The “no-tools, on-site” hand drill ember has been a goal of mine for a couple of years now, and I’ve gotten close before but have never been able to make this happen before today.
I have made this work with a bow drill but that required a grueling afternoon of persistence. Everything came together in my favor today, and mother nature definitely set me up for success with hot dry weather and perfect materials sitting right next to each other.
I grabbed a dry willow stick that had been harvested by the river and placed on the rocks for me and other than smoothing out the tip and peeling away a bit of bark, it was pretty much good to go.
I noticed a really nice piece of cottonwood root that happened to have a fork in it that looked like it would save me the trouble of carving a notch; which is one of the more difficult aspects of friction fire without a proper cutting tool.

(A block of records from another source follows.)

## HfPtTe4 [P2/m], on the lattice of MoPtTe4
DFT-LDA results
average DOS within approximately ±0.2 eV of the Fermi level: 0.429 states/eV per atom

## LaBiAl2O6 [P4/nbm]
DFT-LDA results
harmonic mean of the directional hole effective masses: 1.019 m0

## WMoO6 [Imma], under 3 GPa
r2SCAN meta-GGA results
longest Mo bond length in the first coordination shell: 1.889 Å
ΔV/V0: -2.108 %

## PdAuSn2 [P-3m1], under uniaxial strain of +1% in the [0001] direction
GGA-PBEsol results
calculated electronic band gap: 0.0 eV

## NaLiTiCoO4 [Cm], +3% shear, axes [001] and [010]
SevenNet-l3i5 (machine-learned potential) results
total energy per atom referenced to zero strain: 1.168 meV/atom
shear stress τ: 1.319 GPa

## magnesium dichloride [P42/mnm], (001) plane strained biaxially by +2%
GGA-PBEsol results
CBM effective mass: 0.37 m0

## distrontium rhodate [I4/mmm]
DFT-LDA results
average DOS within approximately ±0.2 eV of the Fermi level: 0.583 states/eV per atom
spin polarisation near the Fermi level: -13.03 %
maximum local spin moment: 0.306 Bohr magnetons

## MgCdCu2O4 [R3m]
GGA-PBEsol results
formation energy per atom: -1.1 eV per atom

## CdHgSeTe [P3m1]
MACE-MPA-0 (machine-learned potential) results
C44: 10.93 GPa
polycrystalline Poisson's ratio ν (Hill average): 0.343
polycrystalline longitudinal sound velocity: 2.882 km s⁻¹
vt (polycrystal): 1.410 km s⁻¹
Debye temperature ΘD from the average sound velocity: 145.9 K

## SiGe [Cm], at 2 GPa
GGA-PBE results
average volume per atom: 22 Å³ per atom

## ScSbO4 [I41/amd]
GGA-PBEsol results
Debye temperature ΘD from the average sound velocity: 385.4 K

## In2NAs [P3m1]
DFT-LDA results
average DOS within approximately ±0.2 eV of the Fermi level: 0.186 states/eV per atom
⟨vF⟩: 3.905 10⁵ m/s

## WMo7 [P2/m]
PET-MAD-S 1.6 (machine-learned potential) results
formation energy per atom: 0.0 eV per atom

## RuCoSi4 [R-3m]
r2SCAN meta-GGA results
lattice constant a: 3.716 Å
c: 20.56 Å
ρ: 5.517 g/cm3
average nearest-neighbour interatomic distance: 2.304 Å
shortest Ru–neighbor distance in the first coordination shell: 2.448 Å
longest Ru bond length in the first coordination shell: 2.556 Å

## Ni3Cu3Sn2 [R-3m], at 7.5 GPa
r2SCAN meta-GGA results
average DOS within approximately ±0.2 eV of the Fermi level: 0.393 states/eV per atom

## Ge5Sn3 [P3m1], -2.4% uniaxial strain along [0001]
GFN1-xTB (tight binding) results
average volume per atom: 27 Å³ per atom

## TaMoSi2 [R-3m]
GGA-PBE results
formation energy per atom: 0.1 eV per atom

## w-boron nitride [P63mc]
DFT-LDA results
CBM effective mass: 0.41 m0

## CuGaW2O8 [P2], +1.5% biaxial strain in the (010) plane, other dimensions held
GGA-PBE results
remark: doubtful
harmonic mean of the directional hole effective masses: 3.483 m0

## B2NP [R3m]
GFN1-xTB (tight binding) results
CBM effective mass: 0.70 m0

## In2GaAlN4 [P3m1], P3m1 order with 30% unlike pairs
PBE+D3(BJ) results
calculated electronic band gap: 0.6 eV

## Al4PAs3 [Pmm2]
RPBE results
average volume per atom: 23 Å³ per atom

## La3Zn [Pm-3m]
GGA-PBEsol results
formation energy per atom: -0.1 eV per atom

## MgPb3Zn2Te6 [P3m1]
GGA-PBEsol results
calculated electronic band gap: 0.4 eV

First-principles data

* Cu2CdSiS4 in Pmn21, Sb substituting for Cd, 1 in 4: DFT-PBEsol ΔE_sub 2.31 eV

Calculated properties

Task: estimate the PBE result for InCu7O4 [P2/m] (+1.5% uniaxial strain along [001]).
Answer: total energy per atom referenced to zero strain 0.358 meV atom⁻¹ and uniaxial tensile stress (negative in compression) 0.620 GPa

Q: What does PBEsol give for NbMo3 [R-3m, no. 166]?
A: The lowest ω_opt(Γ) (< 0 if imaginary) is 162.1 1/cm.

Task: estimate the PBEsol result for Ge3Si5 [Cmm2, no. 35] ([010] axis strained uniaxially by +1.6%).
Answer: V/N 21.3 Å^3/atom

Task: estimate the PBEsol result for Ba3Y2S6 [I4/mmm, no. 139] (+3.38% [100]/[001] shear strain).
Answer: total energy per atom referenced to zero strain 0.733 meV atom⁻¹ and shear stress component 0.289 GPa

I used a poorly chosen piece of very brittle slate to start the divot, but when it crumbled I just let the spindle do the work and ended up feeling like I might just be able to pull this off.

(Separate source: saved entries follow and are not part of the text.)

According to DFT (PBEsol), PtNiTi6 (#200) has a ΔHf of -0.44 eV atom⁻¹.

At the r2SCAN meta-GGA level, InNiZrLi (#129) shows a ΔHf of -0.25 eV atom⁻¹.

At the r2SCAN+rVV10 level, PbSbF5 (#9) (remark: doubtful: it includes the strain energy of another functional's geometry) shows a ΔHf of -2.59 eV atom⁻¹.

According to HSE06+D3(BJ), Pd4Te3SeCl8 (Cm) (remark: doubtful: it includes the strain energy of another functional's geometry) has a ΔHf of -0.55 eV atom⁻¹.

According to HSE06 hybrid DFT, CoPtNi4Si6 (Pmm2) (remark: doubtful: it includes the strain energy of another functional's geometry) has a ΔHf of -0.48 eV atom⁻¹.

At the DFT-LDA level, CdAuAgO2 (#15) (remark: doubtful: it includes the strain energy of another functional's geometry) shows a ΔHf of -0.43 eV atom⁻¹.

At the DFT (PBEsol) level, Cu2Ni7 (#162) shows a ΔHf of 0.03 eV atom⁻¹.

According to DFT (PBEsol), NiPd2RuSi4 (#6) has a ΔHf of -0.62 eV atom⁻¹.

According to r2SCAN meta-GGA, GaIr2U2 (#127) (remark: doubtful: it includes the strain energy of another functional's geometry) has a ΔHf of -0.62 eV atom⁻¹.

At the HSE06 hybrid DFT level, Ag3CeSb2 (#164) (remark: doubtful: it includes the strain energy of another functional's geometry) shows a ΔHf of -0.63 eV atom⁻¹.

According to r2SCAN meta-GGA, Ni4TaZr2Si4 (#44) has a ΔHf of -0.82 eV atom⁻¹.

At the SOGGA level, Pt3Nb (#139) shows a ΔHf of -0.68 eV atom⁻¹.

At the r2SCAN meta-GGA level, Al2Ga3P4Sb (#160) shows a ΔHf of -0.49 eV atom⁻¹.

At the HSE06 hybrid DFT level, AlCd3Ni4 (#139) shows a ΔHf of -0.12 eV atom⁻¹.

According to SCAN+rVV10, Cu3MoTi4 (#123) (remark: doubtful: it includes the strain energy of another functional's geometry) has a ΔHf of -0.16 eV atom⁻¹.

According to r2SCAN meta-GGA, Mo2TaHfO8 (#12) has a ΔHf of -2.74 eV atom⁻¹.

After a couple of minutes of spinning that willow stick between my palms in just the right place, and a drop of sweat that almost ruined the whole thing; I had the ember that a friend of mine once called “the holy grail of friction fire”.
If you asked me to go out and make this happen again tomorrow I would put my chances of success at less than 50%, so I would still lean on the bow drill before counting on a hand drill; but I had the deck stacked in my favor today and I’ll take it!